CSI300, Shenzhen composite index and Shanghai composite index: The full scale of China’s stock market carnage
Chinese stocks kicked off the new year dispiritingly, after trading was suspended on its blue-chip CSI300, which suffered its worst day in nine years.
The CSI300 crashed down seven per cent, and triggered the so-called "circuit breaker" suspension mechanism. The measure, which was introduced to curb volatility in the wake of Black Monday, was used for the first time today.
This ripped through Chinese stock markets, with the Shanghai composite index finishing 6.86 per cent lower at 3,296.26 points, and the Shenzhen Composite index down 8.2 per cent at 2,119.16 points.
Hong Kong's Hang Seng index also closed down 2.68 per cent at 21,327.12 points.
In Europe, Britain's blue-chip FTSE 100 slumped two per cent to 6,116.40 points. Meanwhile, the German Dax and the French Cac fell 3.09 per cent at 10,410.55 points and 2.07 per cent at 4,541.09 points respectively.

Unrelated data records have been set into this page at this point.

Relaxed structures: Sc6Sn2N

Films of Sc6Sn2N with (111) faces were cut to different thicknesses. Each has the bulk's composition, and bare surfaces. Indices refer to the conventional cell of the ordered crystal (Fm-3m). The in-plane lattice was held at the bulk's, and all atoms relaxed.

Sc6Sn2N (Fm-3m), relaxed in r2SCAN+D3(BJ)-ATM:
{"group": "Fm-3m", "cell": {"a": 8.934}, "sites": [["N", "4a", 0, 0, 0], ["Sc", "24e", 0, 0, 0.2452], ["Sn", "8c", 0.25, 0.25, 0.25]]}

The (111) surface of Sc6Sn2N (Fm-3m), 5.1 Å film, relaxed in r2SCAN:
9
Lattice="6.3453 0 0 -3.1726 5.4952 0 0 0 15.564" pbc="T T F"
Sc 3.173 0.078 6.442
Sc 1.654 2.709 6.442
Sc 4.692 2.709 6.442
Sn 0 0 6.575
N 3.173 1.832 7.782
Sn 0 3.663 8.989
Sc 1.654 0.955 9.122
Sc 4.692 0.955 9.122
Sc 3.173 3.586 9.122

The (111) surface of Sc6Sn2N (Fm-3m), 5.1 Å film, relaxed in PBEsol:
9
Lattice="6.2802 0 0 -3.1401 5.4388 0 0 0 15.564" pbc="T T F"
Sc 3.14 0.077 6.466
Sc 1.637 2.681 6.466
Sc 4.644 2.681 6.466
Sn 0 0 6.587
N 3.14 1.813 7.782
Sn 0 3.626 8.977
Sc 1.637 0.945 9.098
Sc 4.644 0.945 9.098
Sc 3.14 3.549 9.098

The (111) surface of Sc6Sn2N (Fm-3m), 5.1 Å film, relaxed in r2SCAN+D3(BJ)-ATM:
9
Lattice="6.3173 0 0 -3.1586 5.4709 0 0 0 15.564" pbc="T T F"
Sc 3.159 0.074 6.442
Sc 1.644 2.698 6.442
Sc 4.674 2.698 6.442
Sn 0 0 6.572
N 3.159 1.824 7.782
Sn 0 3.647 8.992
Sc 1.644 0.949 9.122
Sc 4.674 0.949 9.122
Sc 3.159 3.573 9.122

The (111) surface of Sc6Sn2N (Fm-3m), 10.3 Å film, relaxed in r2SCAN:
18
Lattice="6.3453 0 0 -3.1726 5.4952 0 0 0 20.692" pbc="T T F"
Sn 0 0 6.435
Sc 3.173 0.069 6.451
Sc 1.646 2.713 6.451
Sc 4.699 2.713 6.451
N 3.173 1.832 7.765
Sc 1.618 0.934 9.033
Sc 4.728 0.934 9.033
Sc 3.173 3.627 9.033
Sn 0 3.663 8.978
Sn 3.173 1.832 11.714
Sc 0 1.868 11.659
Sc -1.555 4.561 11.659
Sc 1.555 4.561 11.659
N 0 3.663 12.927
Sc -1.527 2.782 14.241
Sc 1.527 2.782 14.241
Sc 0 5.426 14.241
Sn 0 0 14.256

The (111) surface of Sc6Sn2N (Fm-3m), 10.3 Å film, relaxed in PBEsol:
18
Lattice="6.2802 0 0 -3.1401 5.4388 0 0 0 20.692" pbc="T T F"
Sn 0 0 6.461
Sc 3.14 0.066 6.511
Sc 1.627 2.686 6.511
Sc 4.653 2.686 6.511
N 3.14 1.813 7.793
Sn 0 3.626 8.999
Sc 1.601 0.924 9.052
Sc 4.679 0.924 9.052
Sc 3.14 3.59 9.052
Sc 0 1.849 11.64
Sc -1.539 4.514 11.64
Sc 1.539 4.514 11.64
Sn 3.14 1.813 11.693
N 0 3.626 12.899
Sn 0 0 14.231
Sc -1.513 2.752 14.181
Sc 1.513 2.752 14.181
Sc 0 5.373 14.181

The (111) surface of Sc6Sn2N (Fm-3m), 10.3 Å film, relaxed in r2SCAN+D3(BJ)-ATM:
18
Lattice="6.3173 0 0 -3.1586 5.4709 0 0 0 20.692" pbc="T T F"
Sn 0 0 6.443
Sc 3.159 0.065 6.461
Sc 1.636 2.703 6.461
Sc 4.682 2.703 6.461
N 3.159 1.824 7.772
Sc 1.608 0.929 9.04
Sc 4.709 0.929 9.04
Sn 0 3.647 8.985
Sc 3.159 3.614 9.04
Sn 3.159 1.824 11.707
Sc 0 1.857 11.652
Sc -1.55 4.542 11.652
Sc 1.55 4.542 11.652
N 0 3.647 12.92
Sn 0 0 14.249
Sc -1.523 2.768 14.231
Sc 1.523 2.768 14.231
Sc 0 5.406 14.231

The (111) surface of Sc6Sn2N (Fm-3m), 15.4 Å film, relaxed in r2SCAN:
27
Lattice="6.3453 0 0 -3.1726 5.4952 0 0 0 25.8199" pbc="T T F"
Sn 0 0 6.406
Sc 3.173 0.07 6.422
Sc 1.647 2.713 6.422
Sc 4.698 2.713 6.422
N 3.173 1.832 7.732
Sc 1.616 0.933 9.006
Sc 4.729 0.933 9.006
Sc 3.173 3.629 9.006
Sn 0 3.663 8.959
Sn 3.173 1.832 11.618
Sc 0 1.873 11.644
Sc -1.551 4.559 11.644
Sc 1.551 4.559 11.644
N 0 3.663 12.91
Sn 0 0 14.202
Sc -1.551 2.768 14.176
Sc 1.551 2.768 14.176
Sc 0 5.454 14.176
Sc 1.556 0.898 16.814
Sc 4.789 0.898 16.814
Sc 3.173 3.698 16.814
Sn 0 3.663 16.861
N 0 0 18.088
Sc 0 1.762 19.398
Sn 3.173 1.832 19.414
Sc -1.647 4.614 19.398
Sc 1.647 4.614 19.398

The (111) surface of Sc6Sn2N (Fm-3m), 15.4 Å film, relaxed in PBEsol:
27
Lattice="6.2802 0 0 -3.1401 5.4388 0 0 0 25.8199" pbc="T T F"
Sn 0 0 6.457
Sc 3.14 0.066 6.509
Sc 1.627 2.686 6.509
Sc 4.653 2.686 6.509
N 3.14 1.813 7.786
Sn 0 3.626 9.002
Sc 1.6 0.924 9.051
Sc 4.68 0.924 9.051
Sc 3.14 3.591 9.051
Sn 3.14 1.813 11.63
Sc 0 1.852 11.654
Sc -1.536 4.513 11.654
Sc 1.536 4.513 11.654
N 0 3.626 12.91
Sn 0 0 14.19
Sc -1.536 2.739 14.165
Sc 1.536 2.739 14.165
Sc 0 5.4 14.165
Sc 1.54 0.889 16.768
Sc 4.74 0.889 16.768
Sn 0 3.626 16.818
Sc 3.14 3.66 16.768
N 0 0 18.034
Sc 0 1.747 19.311
Sc -1.627 4.565 19.311
Sc 1.627 4.565 19.311
Sn 3.14 1.813 19.363

The (111) surface of Sc6Sn2N (Fm-3m), 15.4 Å film, relaxed in r2SCAN+D3(BJ)-ATM:
27
Lattice="6.3173 0 0 -3.1586 5.4709 0 0 0 25.8199" pbc="T T F"
Sn 0 0 6.425
Sc 3.159 0.066 6.442
Sc 1.637 2.702 6.442
Sc 4.681 2.702 6.442
N 3.159 1.824 7.75
Sc 1.607 0.928 9.024
Sc 4.71 0.928 9.024
Sn 0 3.647 8.977
Sc 3.159 3.615 9.024
Sn 3.159 1.824 11.623
Sc 0 1.862 11.647
Sc -1.546 4.54 11.647
Sc 1.546 4.54 11.647
N 0 3.647 12.91
Sn 0 0 14.197
Sc -1.546 2.755 14.173
Sc 1.546 2.755 14.173
Sc 0 5.433 14.173
Sc 1.551 0.896 16.796
Sc 4.766 0.896 16.796
Sn 0 3.647 16.843
Sc 3.159 3.679 16.796
N 0 0 18.07
Sc 0 1.758 19.378
Sn 3.159 1.824 19.395
Sc -1.637 4.592 19.378
Sc 1.637 4.592 19.378

The (111) surface of Sc6Sn2N (Fm-3m), 20.5 Å film, relaxed in r2SCAN:
36
Lattice="6.3453 0 0 -3.1726 5.4952 0 0 0 30.9479" pbc="T T F"
Sn 0 0 6.379
Sc 3.173 0.07 6.395
Sc 1.647 2.713 6.395
Sc 4.698 2.713 6.395
N 3.173 1.832 7.705
Sn 0 3.663 8.932
Sc 1.616 0.933 8.98
Sc 4.729 0.933 8.98
Sc 3.173 3.629 8.98
Sn 3.173 1.832 11.594
Sc 0 1.872 11.617
Sc -1.552 4.559 11.617
Sc 1.552 4.559 11.617
N 0 3.663 12.876
Sn 0 0 14.181
Sc -1.552 2.767 14.151
Sc 1.552 2.767 14.151
Sc 0 5.456 14.151
Sc 1.552 0.896 16.797
Sc 4.793 0.896 16.797
Sn 0 3.663 16.767
Sc 3.173 3.703 16.797
N 0 0 18.072
Sc 0 1.792 19.331
Sc -1.621 4.599 19.331
Sc 1.621 4.599 19.331
Sn 3.173 1.832 19.354
Sn 0 0 22.016
Sc 3.173 0.034 21.968
Sc 1.616 2.73 21.968
Sc 4.729 2.73 21.968
N 3.173 1.832 23.243
Sc 1.647 0.951 24.553
Sc 4.698 0.951 24.553
Sc 3.173 3.594 24.553
Sn 0 3.663 24.569

The (111) surface of Sc6Sn2N (Fm-3m), 20.5 Å film, relaxed in PBEsol:
36
Lattice="6.2802 0 0 -3.1401 5.4388 0 0 0 30.9479" pbc="T T F"
Sn 0 0 6.456
Sc 3.14 0.066 6.509
Sc 1.627 2.686 6.509
Sc 4.653 2.686 6.509
N 3.14 1.813 7.786
Sn 0 3.626 9.002
Sc 1.6 0.924 9.051
Sc 4.68 0.924 9.051
Sc 3.14 3.592 9.051
Sn 3.14 1.813 11.632
Sc 0 1.851 11.653
Sc -1.537 4.513 11.653
Sc 1.537 4.513 11.653
N 0 3.626 12.902
Sn 0 0 14.194
Sc -1.538 2.738 14.165
Sc 1.538 2.738 14.165
Sc 0 5.401 14.165
Sc 1.538 0.888 16.783
Sc 4.742 0.888 16.783
Sn 0 3.626 16.754
Sc 3.14 3.663 16.783
N 0 0 18.046
Sc 0 1.775 19.295
Sn 3.14 1.813 19.316
Sc -1.603 4.551 19.295
Sc 1.603 4.551 19.295
Sn 0 0 21.946
Sc 3.14 0.034 21.897
Sc 1.6 2.702 21.897
Sc 4.68 2.702 21.897
N 3.14 1.813 23.162
Sc 1.627 0.939 24.439
Sc 4.653 0.939 24.439
Sc 3.14 3.56 24.439
Sn 0 3.626 24.492

The (111) surface of Sc6Sn2N (Fm-3m), 20.5 Å film, relaxed in r2SCAN+D3(BJ)-ATM:
36
Lattice="6.3173 0 0 -3.1586 5.4709 0 0 0 30.9479" pbc="T T F"
Sn 0 0 6.409
Sc 3.159 0.066 6.427
Sc 1.636 2.702 6.427
Sc 4.681 2.702 6.427
N 3.159 1.824 7.734
Sc 1.607 0.928 9.009
Sc 4.71 0.928 9.009
Sn 0 3.647 8.961
Sc 3.159 3.615 9.009
Sn 3.159 1.824 11.61
Sc 0 1.861 11.631
Sc -1.547 4.541 11.631
Sc 1.547 4.541 11.631
N 0 3.647 12.887
Sn 0 0 14.186
Sc -1.548 2.754 14.159
Sc 1.548 2.754 14.159
Sc 0 5.434 14.159
Sc 1.548 0.894 16.789
Sc 4.769 0.894 16.789
Sn 0 3.647 16.762
Sc 3.159 3.684 16.789
N 0 0 18.061
Sc 0 1.787 19.317
Sn 3.159 1.824 19.338
Sc -1.611 4.578 19.317
Sc 1.611 4.578 19.317
Sc 3.159 0.032 21.939
Sc 1.607 2.719 21.939
Sc 4.71 2.719 21.939
Sn 0 0 21.987
N 3.159 1.824 23.214
Sc 1.636 0.945 24.521
Sc 4.681 0.945 24.521
Sn 0 3.647 24.539
Sc 3.159 3.581 24.521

Here's what that did to Chinese stock markets:
It followed weak manufacturing data, with the Caixin manufacturing Purchasing Managers' Index (PMI) down 48.2 in December, compared to the 48.6 a month earlier
But market mavens said investors were concerned about the imminent expiration of a share sales ban on listed companies' major shareholders, which had been imposed during the market crash last summer.

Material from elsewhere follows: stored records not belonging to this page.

Relaxed structures: Pm-3m TmAu(111) on I4/mmm In(101)

4 cells of TmAu(111) on 9 of In(101), with [1-10] along [010]; the film is strained by +0.6% and −0.1% in the plane and −0.1% along its normal. The learned potential PET-MAD placed the film on the substrate, for up to three pairs of terminations. DFT then relaxed up to 6 Å on each side of the interface, with the rest of the substrate held and the rest of the film rigid, and the same atoms of each slab alone.

The interface (24 Au, 45 In and 24 Tm atoms), relaxed in r2SCAN+rVV10:
93
Lattice="9.921 0 0 4.9605 8.6457 0 0 0 38.4" pbc="T T F"
In 1.653 1.05 7.109
In 4.96 1.05 7.109
In 8.268 1.05 7.109
In 3.307 3.932 7.109
In 6.614 3.932 7.109
In 9.921 3.932 7.109
In 4.961 6.814 7.109
In 8.268 6.814 7.109
In 11.575 6.814 7.109
In 3.307 0.064 9.816
In 6.614 0.064 9.816
In 9.921 0.064 9.816
In 4.961 2.946 9.816
In 8.268 2.946 9.816
In 11.575 2.946 9.816
In 6.614 5.828 9.816
In 9.921 5.828 9.816
In 13.228 5.828 9.816
In 3.307 1.969 12.447
In 6.614 1.969 12.447
In 9.921 1.969 12.447
In 4.96 4.851 12.447
In 8.268 4.851 12.447
In 11.574 4.851 12.447
In 6.614 7.733 12.447
In 9.921 7.733 12.447
In 13.228 7.733 12.447
In 3.339 3.9 14.927
In 8.175 6.702 14.93
In 5.011 1.06 15.029
In 11.65 6.772 15.032
In 7.519 3.378 15.157
In 4.982 7.77 15.159
In 10.609 2.341 15.273
In 7.581 0.584 16.732
In 5.45 5.122 16.692
In 2.5 0.25 16.821
In 9.71 4.986 16.823
In 2.532 3.434 17.847
In 5.126 1.817 18.216
In 12.37 6.496 18.232
In 9.792 1.875 18.326
In 7.439 4.019 18.758
In 5.519 7.394 18.768
In 9.317 7.367 18.814
Tm 4.589 4.62 19.942
Tm 7.443 0.52 19.956
Tm 2.476 0.979 19.968
Tm 10.31 4.6 19.971
Au 7.441 6.253 20.829
Au 5.021 1.9 21.236
Au 12.38 6.36 21.233
Au 9.864 1.92 21.294
Tm 7.427 3.48 22.02
Tm 5.033 7.663 22.015
Tm 9.825 7.668 22.053
Tm 2.495 3.406 22.294
Au 7.452 0.511 22.866
Au 2.442 0.512 22.982
Au 9.896 4.817 22.981
Au 4.978 4.853 23.021
Tm 4.987 1.899 24.11
Tm 9.85 1.915 24.133
Tm 7.426 6.27 24.077
Tm 12.366 6.327 24.108
Au 7.395 3.409 25.049
Au 4.945 7.68 25.044
Au 9.881 7.697 25.111
Au 2.479 3.386 25.159
Tm 2.446 0.494 26.003
Tm 7.407 0.494 26.003
Tm 4.927 4.817 26.003
Tm 9.887 4.817 26.003
Au 4.928 1.932 27.313
Au 9.888 1.932 27.313
Au 7.408 6.255 27.313
Au 12.369 6.255 27.313
Tm 2.445 3.377 28.107
Tm 7.406 3.377 28.107
Tm 4.925 7.7 28.107
Tm 9.886 7.7 28.107
Au 2.441 0.498 29.04
Au 7.401 0.498 29.04
Au 4.921 4.821 29.04
Au 9.882 4.821 29.04
Tm 4.927 1.94 30.329
Tm 9.887 1.94 30.329
Tm 7.407 6.263 30.329
Tm 12.367 6.263 30.329
Au 2.446 3.39 30.952
Au 7.406 3.39 30.952
Au 4.926 7.713 30.952
Au 9.887 7.713 30.952

The strained slab of Pm-3m TmAu(111) alone (24 Au and 24 Tm atoms), relaxed in r2SCAN+rVV10:
48
Lattice="9.921 0 0 4.9605 8.6457 0 0 0 25.6" pbc="T T F"
Tm 2.486 0.52 7.561
Tm 7.447 0.52 7.562
Tm 4.967 4.842 7.561
Tm 9.927 4.842 7.562
Au 4.961 1.956 8.419
Au 9.922 1.956 8.419
Au 7.441 6.28 8.419
Au 12.402 6.279 8.418
Tm 2.484 3.399 9.487
Tm 7.445 3.399 9.486
Tm 4.964 7.721 9.487
Tm 9.925 7.721 9.486
Au 2.481 0.517 10.427
Au 7.441 0.517 10.43
Au 4.963 4.84 10.427
Au 9.921 4.84 10.43
Tm 4.947 1.949 11.494
Tm 9.908 1.948 11.494
Tm 7.427 6.272 11.495
Tm 12.388 6.271 11.494
Au 2.453 3.385 12.488
Au 7.414 3.384 12.485
Au 4.934 7.707 12.488
Au 9.895 7.707 12.484
Tm 2.449 0.497 13.425
Tm 7.409 0.497 13.425
Tm 4.929 4.82 13.425
Tm 9.889 4.82 13.425
Au 4.93 1.935 14.735
Au 9.89 1.935 14.735
Au 7.41 6.258 14.735
Au 12.371 6.258 14.735
Tm 2.447 3.38 15.529
Tm 7.408 3.38 15.529
Tm 4.928 7.703 15.529
Tm 9.888 7.703 15.529
Au 2.443 0.501 16.461
Au 7.404 0.501 16.461
Au 4.923 4.824 16.461
Au 9.884 4.824 16.461
Tm 4.929 1.942 17.751
Tm 9.889 1.942 17.751
Tm 7.409 6.265 17.751
Tm 12.37 6.265 17.751
Au 2.448 3.393 18.374
Au 7.409 3.393 18.374
Au 4.928 7.716 18.374
Au 9.889 7.716 18.374

The interface (24 Au, 45 In and 24 Tm atoms), relaxed in r2SCAN+rVV10:
93
Lattice="9.921 0 0 4.9605 8.6457 0 0 0 38.4" pbc="T T F"
In 1.653 1.05 7.173
In 4.96 1.05 7.173
In 8.268 1.05 7.173
In 3.307 3.932 7.173
In 6.614 3.932 7.173
In 9.921 3.932 7.173
In 4.961 6.814 7.173
In 8.268 6.814 7.173
In 11.575 6.814 7.173
In 3.307 0.064 9.881
In 6.614 0.064 9.881
In 9.921 0.064 9.881
In 4.961 2.946 9.881
In 8.268 2.946 9.881
In 11.575 2.946 9.881
In 6.614 5.828 9.881
In 9.921 5.828 9.881
In 13.228 5.828 9.881
In 3.307 1.969 12.512
In 6.614 1.969 12.512
In 9.921 1.969 12.512
In 4.96 4.851 12.512
In 8.268 4.851 12.512
In 11.574 4.851 12.512
In 6.614 7.733 12.512
In 9.921 7.733 12.512
In 13.228 7.733 12.512
In 1.696 1.014 14.858
In 8.03 0.805 15.121
In 3.324 4.192 15.107
In 8.318 6.646 15.094
In 11.496 6.741 15.107
In 9.252 3.582 15.256
In 5.281 6.538 15.252
In 5.183 1.843 15.392
In 6.621 4.156 16.905
In 0.059 0.099 17.339
In 3.365 0.177 17.26
In 11.517 2.909 17.263
In 9.748 5.71 17.699
In 13.018 5.782 17.817
In 11.482 8.493 17.815
In 4.185 2.581 19.01
In 6.641 6.75 19.044
In 9.002 2.522 19.077
Au 6.602 3.934 19.74
Au 11.546 4.065 19.924
Au 9.214 8.16 19.914
Au 13.855 8.162 19.908
Tm 1.646 1.038 20.513
Tm 6.581 1.135 20.747
Tm 4.189 5.343 20.76
Tm 9.04 5.344 20.762
Au 11.561 6.819 21.544
Au 4.021 2.435 22.009
Au 9.139 2.436 22.041
Au 6.579 6.876 22.034
Tm 6.601 3.928 22.806
Tm 11.566 3.987 22.792
Tm 9.125 8.231 22.79
Tm 13.999 8.236 22.79
Au 1.662 1.066 23.506
Au 6.61 1.096 23.812
Au 9.027 5.345 23.818
Au 4.169 5.359 23.813
Tm 11.563 6.816 24.796
Tm 4.096 2.477 24.866
Tm 9.113 2.477 24.894
Tm 6.601 6.85 24.888
Au 6.596 3.932 25.709
Au 11.557 3.932 25.709
Au 9.077 8.255 25.709
Au 14.037 8.255 25.709
Tm 1.636 1.05 26.817
Tm 6.597 1.05 26.817
Tm 4.117 5.373 26.817
Tm 9.077 5.373 26.817
Au 4.112 2.488 28.008
Au 9.072 2.488 28.008
Au 6.592 6.811 28.008
Au 11.552 6.811 28.008
Tm 6.591 3.933 28.91
Tm 11.552 3.933 28.91
Tm 9.072 8.255 28.91
Tm 14.032 8.255 28.91
Au 1.628 1.055 29.923
Au 6.589 1.055 29.923
Au 4.109 5.378 29.923
Au 9.069 5.378 29.923
Tm 4.108 2.494 30.955
Tm 9.068 2.494 30.955
Tm 6.588 6.817 30.955
Tm 11.548 6.817 30.955

The strained slab of Pm-3m TmAu(111) alone (24 Au and 24 Tm atoms), relaxed in r2SCAN+rVV10:
48
Lattice="9.921 0 0 4.9605 8.6457 0 0 0 25.6" pbc="T T F"
Au 6.606 3.949 7.523
Au 11.566 3.949 7.523
Au 9.086 8.272 7.523
Au 14.047 8.272 7.523
Tm 1.653 1.079 8.108
Tm 6.613 1.079 8.108
Tm 4.133 5.401 8.108
Tm 9.093 5.401 8.108
Au 4.137 2.518 9.274
Au 9.097 2.518 9.275
Au 6.617 6.841 9.274
Au 11.578 6.841 9.274
Tm 6.619 3.965 10.237
Tm 11.58 3.965 10.237
Tm 9.1 8.288 10.237
Tm 14.06 8.288 10.237
Au 1.66 1.089 11.094
Au 6.62 1.089 11.096
Au 4.14 5.412 11.097
Au 9.101 5.412 11.096
Tm 4.136 2.521 12.283
Tm 9.097 2.521 12.283
Tm 6.617 6.845 12.283
Tm 11.577 6.844 12.283
Au 6.602 3.955 13.138
Au 11.563 3.955 13.138
Au 9.083 8.278 13.138
Au 14.043 8.278 13.138
Tm 1.642 1.073 14.245
Tm 6.603 1.073 14.245
Tm 4.123 5.396 14.245
Tm 9.083 5.396 14.245
Au 4.118 2.511 15.436
Au 9.078 2.511 15.436
Au 6.598 6.834 15.436
Au 11.558 6.834 15.436
Tm 6.598 3.956 16.339
Tm 11.558 3.956 16.339
Tm 9.078 8.279 16.339
Tm 14.038 8.279 16.339
Au 1.634 1.079 17.352
Au 6.595 1.079 17.352
Au 4.115 5.402 17.352
Au 9.075 5.402 17.352
Tm 4.114 2.518 18.383
Tm 9.074 2.518 18.383
Tm 6.594 6.841 18.383
Tm 11.554 6.841 18.383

"[The sell-off] has far more to do with worries that major shareholders will reduce their positions after the ban of share sales and short selling which came in at the end of trading on Friday," Mark Dampier, head of investment research at Hargreaves Lansdown, said.
For some, it's likely to bring back memories of last August's Black Monday, when the CSI300 shed 8.75 per cent to close at 3,275.53 points. This sent shockwaves across global markets, wiping as much as $1.6 trillion from blue-chips in just one day.
However, Matthew Sutherland, investment director for Asian equities at Fidelity International, said the sell-off wasn't a cause for concern.
"It's important that investors don't panic on weak days, but continue to take a disciplined and calm approach to investing. This is particularly true with regard to China."